Monday, Dec. 30, 1940
ERIE'S FOURTH
A weary veteran of U. S. railroading is the bankrupt, 108-year-old Erie. In her gilded years she fell in with bad company--flamboyant Jim Fisk, piratical Jay Gould, pious Daniel Drew. Together they manipulated her back and forth from bonanza to bankruptcy, got her known as the "Scarlet Lady of Wall Street." Exhausted, the Erie had collapsed three times by 1895. Then she reformed. Under Van Sweringen control, she became a respectably operated road. But her capital structure never really recovered from Jay Gould's attentions, and she never again paid a dividend on the common. In 1938 Erie chugged into receivership (whither eleven Class I roads had preceded her) for the fourth time.

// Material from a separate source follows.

First-principles data

Mg2ZnCrN4 (I-42m), n-type carriers by r2SCAN+SOC (remark: The undoped crystal's own electrons and holes change the coefficient by 10 μV/K or more up to 10¹⁸ per cm³ at 900 K, and the second set's often at heavier doping and lower temperature too. Those values hang on the gap, and on giving electrons and holes the same relaxation time. r2SCAN usually makes a gap too narrow. HSE06 gives these bands a gap of 1.91 eV) -> Seebeck coefficient at 900 K and a carrier concentration of 1e+18 cm⁻³ -468 μV K⁻¹, Seebeck coefficient at 900 K and a carrier concentration of 1e+19 cm⁻³ -473 μV K⁻¹, Seebeck coefficient at 900 K and a carrier concentration of 1e+20 cm⁻³ -283 μV K⁻¹, Seebeck coefficient at 900 K and a carrier concentration of 1e+21 cm⁻³ -113 μV K⁻¹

With the Supreme Court's Los Angeles lumber case to guide it (TIME, Dec. 18, 1939), the ICC in reorganization cases has recently shown little mercy to common stockholders whose equity is under water. Its plan for the Missouri Pacific last January wiped the common out entirely. Last spring it worked out a plan for Erie. To placate the two major interests-- which had been bickering since Erie fell into receivership--ICC effected a compromise. The interests: 1) the Erie bondholders; 2) the C. & O., which held 56% of the voting power. The compromise: capitalization would be slashed from $490,953,630 to $322,692,250, fixed charges from $14,368,842 to $7,000,000 (1937 net railway operating income: $13,614,008). With new bonds, common & preferred issues in exchange for their holdings, bondholders would gain voting control of Erie while C. & O.'s interest would dwindle to 8%.
To become operative, ICC's plan must first be approved in Federal court, then be ratified by 67% of the company's security holders. Last week Judge Robert N. Wilkin gave tacit approval to the plan, by overruling objections to it. Tired of fighting, C. & O. indicated it would put no obstacle in the way of ratification.
Neither will the bondholders. If Erie (as is probable) comes out of the courts by January, she will not only be the heroine of one of the fastest railroad reorganizations in history, but may be the first Class I railroad to emerge from a section 77 reorganization.